The Company entered into an amended registration rights agreement to waive investors’ rights to receive penalties which became effective upon the closing of the IPO. Accordingly, all penalties or other amounts due to the investors under the registration rights agreement have been forever waived and discharged, and the Company may be required to file a registration statement in accordance with the registration rights agreement, as amended, within 225 days after the IPO date. 

 

Issuance of Stock 

 

On March 27, 2018, the Company’s Board of Directors approved the issuance of 15,000 shares of the Company’s common stock to a third party for services to be provided.

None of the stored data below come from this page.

rSCAN run on TaBSn2 (space group P3m1) finished: D(E) averaged from about 0.2 eV below to about 0.2 eV above EF = 0.196 states/eV per atom, average electron speed at the Fermi level = 3.111 10⁵ m/s
PW91 run on TaNb4N5 (space group P-6m2), +0.5% biaxial strain in the (0001) plane finished: D(E) averaged from about 0.2 eV below to about 0.2 eV above EF = 0.108 states/eV per atom
DFT (PBEsol) run on indium aluminum antimonide (InAlSb2) (space group Cm) finished: unit-cell parameter a = 22.14 Å, cell parameter along the b axis = 4.087 Å, cell length c = 7.078 Å, volumetric mass density = 6.320 g/cm³, avg. NN distance rNN = 2.880 Å, ∠(a, c) of the conventional cell = 108.5 degrees
GW (G0W0 from PBE) run on 4H-SiC finished: calculated min. direct gap = 4.283 eV [lab value: SiC (3C, F-43m): smallest direct gap 5.8 eV (X5v-X1c critical point transition, assigned with band calculation, reflectivity)]
WC run on cesium tantalum niobium oxide (Cs2TaNbO6) (space group Pmm2), -1.2% biaxial strain in the (001) plane finished: average volume per atom = 17.5 Å³ per atom
DFT (PBEsol) run on Li2TaNbO6 (space group R-3), +4.5% biaxial strain in the (0001) plane (remark: doubtful) finished: electron effective mass = 0.59 m_e
DFT (PBEsol) run on lanthanum iron oxide (LaFeO3) (space group R-3c) finished: D(E) averaged from about 0.2 eV below to about 0.2 eV above EF = 0.550 states/eV per atom
DFT (PBEsol) run on Pb3CdSSe3 (space group R3m), -2% biaxial strain in the (0001) plane (remark: doubtful: the gap is so narrow that the bands may be inverted) finished: reciprocal of the direction-averaged inverse hole effective mass = 0.212 m_e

The stock vests immediately and is subject to a lock-up through February 14, 2019. The Company recorded the fair market value of the stock on the date of issuance as stock-based compensation in the amount of $69. 

 

Exercise of Options 

 

On February 21, 2018, a consultant exercised 896 options on a cashless basis which resulted in the issuance of 394 shares of the Company’s common stock. 

 

Stock Based Compensation 

 

Stock Options 

 

The following table summarizes stock option activity during the three months ended March 31, 2018: 

 

      Shares Underlying Options     Weighed Average Exercise Price     Weighted average Remaining Contractual Life (years)     Aggregate Intrinsic Value  
Outstanding at December 31, 2017       1,803,094     $ 4.41       9.19     $ 334  
Granted       94,000       4.58               —   
Exercised       (896 )     2.52             2  
Forfeited/canceled       (8,968 )     4.30                  
Outstanding at March 31, 2018       1,887,230     $ 4.42       9.04     $ 330  

  

At March 31, 2018, unamortized stock compensation for stock options was $2,494, with a weighted-average recognition period of 1.21 years. 

 

At March 31, 2018, outstanding options to purchase 657,305 shares of common stock were exercisable with a weighted-average exercise price per share of $4.31. 

 

Stock Based Compensation 

 

The following table sets forth total non-cash stock-based compensation by operating statement classification for the three months ended March 31, 2018 and 2017:  

 

    Three Months ended March 31,  
    2018     2017  
Research and development   $ 68     $ 6  
Marketing     29        
General and administrative     505       647  
Total   $ 602     $ 653  

 

 The options granted during the three months ending March 31, 2018 were valued using the Black-Scholes option pricing model using the following weighted average assumptions: (i) expected life of 5.7 years, (ii) volatility of 67.04%, (iii) risk free interest rate of 2.63% and (iv) dividend yield of zero. 

 

2016 Equity Incentive Plan 

 

The Company has one equity incentive plan that was adjusted in 2016. As of March 31, 2018, there are 2,641,250 shares of common stock available for issuance under the 2016 Equity Incentive Plan (the “Equity Plan”). The number of shares of common stock available for issuance under the Equity Plan shall increase annually by six percent (6%) of the total number of shares of our Common Stock outstanding on December 31st of the preceding calendar year; provided, however, that the board of directors may act prior to the first day of any calendar year to provide that there shall be no increase such calendar year, or that the increase shall be a lesser number of shares of our Common Stock than would otherwise occur.  

 

As of March 31, 2018, there were 745,788 shares reserved for future issuance under the Equity Plan.